I am sure this is a common question, but to find it easily, what is significant about 1/125 and 1/30? My teacher asked us and I have no idea. I can not find it anywhere. Why are these shutter speeds so important?
I understand that you mention those two specific speeds for some reason, and not as a general example.
My best guess on why your teacher is asking is:
Traditionally 1/125 was the maximum shutter speed to sync a flash, because higher velocities were achieved by starting to close the shutter before it has finished "opening", so a flash would only expose a fraction of the frame.
Now a common velocity for this is 1/180 - 1/250.
The 1/30 is probably considered the minimum velocity on which a photographer can hold a camera by hand and not take a shaky photo. This minimum speed depends on the photographer's skill, the focal length, the sensor size, and whether the camera or lens has a stabilizer integrated.
This 1/30 probably refers to a 50mm equivalent lens.

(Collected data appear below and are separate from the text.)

Relaxed structures from a DFT study of the aqueous cleavage of the Si-O bond of Si(CH3)3-OSi(OH)3 (a cluster model of a silylated oxide or low-k film) by water (helped by acetic acid); 3 further explicit waters

They can include metastable forms and fragments. Learned potentials proposed many of the starting structures.

The reactants' complex (5 C, 24 H, 10 O and 2 Si atoms, singlet), relaxed in B3LYP-D4 in a continuum of water:
41
pbc="F F F"
C 2.702 1.558 -0.423
Si 1.031 0.892 -0.915
C -0.308 2.134 -0.538
C 0.998 0.401 -2.712
O 0.747 -0.498 -0.037
Si 0.405 -1.173 1.395
O 1.714 -1.815 2.11
O -0.625 -2.431 1.155
O -0.253 -0.052 2.403
O 3.564 0.02 2.79
C -3.286 -0.003 -2.162
C -2.586 -1.139 -1.483
O -2.653 -1.342 -0.265
O -1.894 -1.905 -2.292
O -2.722 0.703 1.621
O 1.555 1.806 3.357
O -0.524 -3.857 -1.216
H 2.959 2.449 -1.02
H 2.709 1.846 0.64
H 3.491 0.803 -0.579
H -0.158 3.048 -1.137
H -1.303 1.729 -0.778
H -0.299 2.419 0.526
H 1.751 -0.376 -2.924
H 0.009 0.007 -2.994
H 1.216 1.27 -3.354
H 0.339 -3.923 -1.653
H -1.452 -2.169 0.679
H -1.15 0.305 2.156
H -2.684 1.561 1.171
H 4.017 0.341 1.996
H -2.543 0.61 -2.695
H -3.985 -0.403 -2.913
H -3.827 0.61 -1.432
H 2.452 -1.192 2.354
H -2.851 0.048 0.898
H 2.932 0.743 3.03
H 0.827 1.204 3.073
H 1.412 1.948 4.305
H -1.39 -2.655 -1.823
H -0.335 -3.523 -0.311

The products' complex (5 C, 24 H, 10 O and 2 Si atoms, singlet), relaxed in B3LYP-D4 in a continuum of water:
41
pbc="F F F"
C 3.804 -0.26 -1.572
Si 2.232 0.733 -1.442
C 1.796 1.531 -3.069
C 2.296 1.967 -0.051
O -1.368 0.721 -0.349
Si -2.699 -0.103 -0.859
O -3.187 0.31 -2.36
O -3.871 0.236 0.224
O -2.359 -1.699 -0.991
O -1.632 -2.499 1.447
C -1.336 0.897 4.49
C -1.733 0.703 3.058
O -0.924 1.284 2.195
O -2.715 0.043 2.709
O 0.972 -0.309 -1.011
O -0.097 -2.213 -2.554
O 0.932 -1.564 1.438
H 4.039 -0.752 -0.614
H 4.654 0.389 -1.842
H 3.714 -1.04 -2.346
H 0.847 2.086 -2.991
H 1.686 0.774 -3.863
H 2.582 2.239 -3.382
H 2.488 1.465 0.911
H 1.343 2.516 0.032
H 3.1 2.703 -0.219
H -3.411 1.233 -2.548
H -3.565 0.207 1.163
H -2.099 -2.114 -0.117
H -2.105 -1.875 2.025
H -0.687 -2.197 1.483
H -1.099 1.954 4.678
H -2.132 0.553 5.16
H -0.419 0.314 4.677
H -1.166 1.078 1.239
H -0.472 0.369 -0.626
H 0.702 -1.035 -1.639
H 0.236 -3.109 -2.393
H -0.952 -2.164 -2.068
H 1.602 -2.263 1.412
H 1.002 -1.109 0.565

The amount of light hitting the light-sensitive material (film, digital sensor, collodion covered plate, etc) is measured in stops. Essentially, this is your exposure. One of the ways to control the amount of light reaching your light-sensitive material is with the speed of the shutter. Shutter speed is measured in seconds and fractions there of. The difference between your 1/125 (of a second) and 1/30 (of a second) is two full stops. With each stop you are doubling the amount of light, so with the shutter speeds you have given you will effectively quadruple the amount of light being let onto the material assuming you haven't changed your aperture (fstop), which is another way to change the amount of light coming in to the camera. Now, that being said, no shutter speed is any more or any less important than any other shutter speed. Some you will use more than others, but each one is important if it will give you the correct exposure for any particular shot.